* _SELECTED PASSAGE_:
What Time Did You Finish Your Seder? (AKA It's Late! Let's Eat!)

Often, when we come to shul the day after the Seder, the first question people ask is, "When did you finish your seder?" Everyone is rightly proud of how long their seder took, how much discussion took place, and how involved everyone was-- "We finished at two in the morning!" "Oh, we were just starting our meal around that time..." But it is important to remember that while our learned discussion is very important, we should not forget the stars of the seder, our little children.

The Mechaber in 472 says that you should hurry to eat at the Seder so that the children will not fall asleep. The Mishneh Brura there, as in several other places, says that it does not mean to “eat,” because there is no mitzvah to run through the Hagodoh to get to the meal, but rather it means you should begin the Hagodoh without delay so that the children will not despair of getting to the meal, so they will stay awake and participate in the seder.

* _THE TASK_:
According to the selected passage, who are the stars of the seder?

* _INFORMATION SHOWN_:
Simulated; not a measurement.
{"material": "amorphous Sn₆₄Zn₂₅Ge₁₁ oxide", "nominal_atomic_percent": {"Ge": 4.0, "O": 63.64, "Sn": 23.27, "Zn": 9.09}, "how_its_cells_were_made": "The learned potential PET-MAD-S 1.6 cooled 6 melts of about 99 atoms (starting temperature 3300 to 3700 K) at 72 to 81 K/ps, with its pressure corrected to DFT's, to 45% of their starting temperature, and then to 300 K in a few ps. VASP, in r²SCAN+rVV10 without spin, then relaxed each glass's atoms and volume at 0 K. Springs kept the hot anions from pairing. So fast a quench leaves more disorder than a real glass has, and the composition may really crystallise or unmix.", "cell": "Number 1 of 6. One cell's values scatter about the glass's.", "atoms_in_the_cell": {"Ge": 4, "O": 63, "Sn": 23, "Zn": 9}, "structure": {"method": "A learned potential's quench, last relaxed in r²SCAN+rVV10 by our DFT code.", "cubic_cell_side_angstrom": 10.66, "positions_angstrom": {"Ge": [[8.78, 5.72, 3.45], [3.01, 1.17, 1.88], [6.14, 8.85, 8.33], [8.33, 4.08, 8.04]], "O": [[8.99, 3.01, 6.75], [1.74, 4.24, 5.4], [1.95, 8.83, 6.82], [9.66, 0.36, 6.52], [0.36, 9.69, 4.72], [6.64, 4.73, 5.87], [5.55, 2.68, 3.0], [1.66, 1.15, 6.46], [9.48, 4.8, 4.81], [7.38, 7.86, 9.19], [6.64, 10.34, 7.47], [4.99, 8.22, 4.57], [2.38, 7.97, 9.6], [6.37, 2.0, 5.86], [8.05, 9.59, 4.86], [9.85, 7.23, 3.31], [4.57, 6.57, 9.34], [9.14, 3.79, 9.6], [1.2, 3.29, 8.08], [1.88, 3.78, 2.62], [3.04, 1.53, 3.63], [9.78, 7.33, 6.13], [2.25, 5.16, 9.95], [9.7, 1.22, 9.42], [7.55, 4.38, 3.19], [1.87, 6.45, 1.85], [4.1, 10.53, 1.45], [1.27, 0.9, 1.67], [1.6, 6.7, 4.72], [5.69, 0.07, 3.81], [2.65, 9.26, 3.23], [4.33, 8.93, 7.74], [6.59, 5.97, 0.73], [6.43, 7.88, 6.66], [4.57, 5.42, 3.69], [9.47, 10.2, 2.65], [4.06, 6.03, 6.5], [4.31, 0.16, 5.93], [4.28, 1.0, 8.68], [4.51, 3.84, 8.47], [8.05, 1.71, 4.01], [9.8, 5.28, 7.74], [6.56, 9.07, 2.15], [6.88, 0.83, 0.53], [8.55, 7.8, 1.19], [3.94, 2.81, 6.16], [10.29, 6.36, 10.1], [0.01, 2.12, 3.96], [9.01, 2.21, 1.51], [9.87, 5.06, 2.08], [3.6, 2.11, 0.57], [5.59, 9.32, 9.99], [10.06, 8.76, 8.46], [0.62, 8.73, 0.92], [7.39, 6.85, 3.9], [4.23, 4.92, 0.9], [0.72, 3.19, 0.26], [4.56, 7.69, 1.36], [7.12, 2.63, 8.58], [6.46, 3.5, 0.35], [1.44, 0.21, 8.89], [1.7, 5.9, 7.54], [7.18, 5.34, 8.43]], "Sn": [[5.73, 4.94, 9.76], [10.48, 6.97, 1.32], [3.2, 6.71, 0.3], [0.25, 5.72, 6.0], [0.38, 4.65, 9.42], [4.77, 1.72, 4.59], [10.62, 3.12, 2.17], [10.45, 9.1, 6.59], [3.19, 7.31, 7.89], [3.01, 10.6, 7.49], [8.09, 2.2, 10.41], [5.44, 2.18, 7.62], [5.82, 4.48, 2.09], [2.53, 5.42, 3.53], [8.3, 8.61, 3.07], [7.81, 3.36, 5.07], [5.76, 6.42, 5.31], [0.09, 1.56, 7.72], [4.59, 9.12, 2.78], [6.13, 9.69, 5.61], [6.62, 7.96, 0.45], [2.96, 4.28, 7.13], [9.54, 0.47, 4.43]], "Zn": [[9.05, 7.07, 8.61], [0.83, 9.77, 2.51], [0.66, 1.19, 10.52], [6.99, 1.25, 2.4], [2.11, 8.59, 4.85], [5.07, 0.54, 10.49], [2.68, 3.73, 0.55], [0.78, 9.07, 9.72], [1.69, 2.29, 4.87]]}}, "density": {"method": "The volume that VASP's r²SCAN+rVV10 gave after the learned potential's quench.", "known_error": "It was 4% from the measured density (root mean square) in 45 oxide glasses and dense films.", "g_per_cm3": 6.33}, "thermal_conductivity": {"method": "Calculated by the harmonic theory of Allen and Feldman, in r²SCAN+rVV10 without spin, by our plane-wave PAW DFT code. That relaxed the cell's atoms again at its volume, to 0.003 eV/Å, and found its force constants by perturbation theory, at 500 eV and Γ. They were interpolated to 4×4×4 wavevectors, with the long-ranged forces of the Born charges. A mode's diffusivity sums its couplings to the others by the heat flux, and we gave that sum's delta function a Gaussian's standard deviation of 1.1 meV, which is four spacings of the lower half of the modes. The modes have Bose–Einstein statistics, and the structure is frozen at every temperature. Anharmonicity, the long free paths of sound waves, any electrons' heat and a film's interfaces are left out.", "known_error": "It usually reads low, and it failed its check on films. For about 55 bulk oxide glasses at room temperature, it gave a median 0.8 of the measured value, and 0.65 to 1.1 for eight in ten. About a quarter of those were measured as diffusivities, which we multiplied by our own heat capacities. For 19 oxide and nitride films the median was 0.8 too, but that range was 0.5 to 1.6, and it predicted the changes between one laboratory's films no better than assuming none. In–Zn and In–Ga–Zn oxides read 0.45 to 0.75, and no oxide of Hf or Zr could be checked. Other temperatures are nearly unchecked, and the cold values can be much lower still, as Si₃N₄'s was at 100 K.", "at_300_k_w_per_m_k": 0.811, "along_x_y_and_z_at_300_k_w_per_m_k": [0.791, 0.767, 0.873], "by_temperature_w_per_m_k": {"100 K": 0.439, "150 K": 0.586, "200 K": 0.688, "250 K": 0.76, "300 K": 0.811, "400 K": 0.873, "500 K": 0.908, "600 K": 0.928}}, "dielectric_response": {"method": "Perturbation theory in r²SCAN+rVV10 by our DFT code, on a shifted 2×2×2 mesh, with the ions' part from the harmonic modes at Γ. One soft mode can dominate that part in a cell.", "known_error": "These weren't themselves checked against measurements. In 356 oxide cells both constants were a median 2% above those of a method in VASP, whose static constant erred by about 25% against measured oxides. That one was 1.6 to 1.8 times too high for five of nine films with much La or Zr, and only 0.4 to 0.6 of the four highest measured constants, those of Nb₂O₅, SrTa₂O₆, LaLuO₃ and a bismuth borate.", "electronic_dielectric_constant": 4.26, "static_dielectric_constant": 14.9, "mean_born_charges_e": {"Ge": 3.58, "O": -2.05, "Sn": 4.11, "Zn": 2.27}}, "run_times": ["r²SCAN+rVV10 relaxation, perturbation theory with a field and Allen–Feldman sums in our DFT code (99 atoms): 702 s on 16 vCPUs (AMD EPYC)."]}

* _EXERCISE RESPONSE_:
The little children.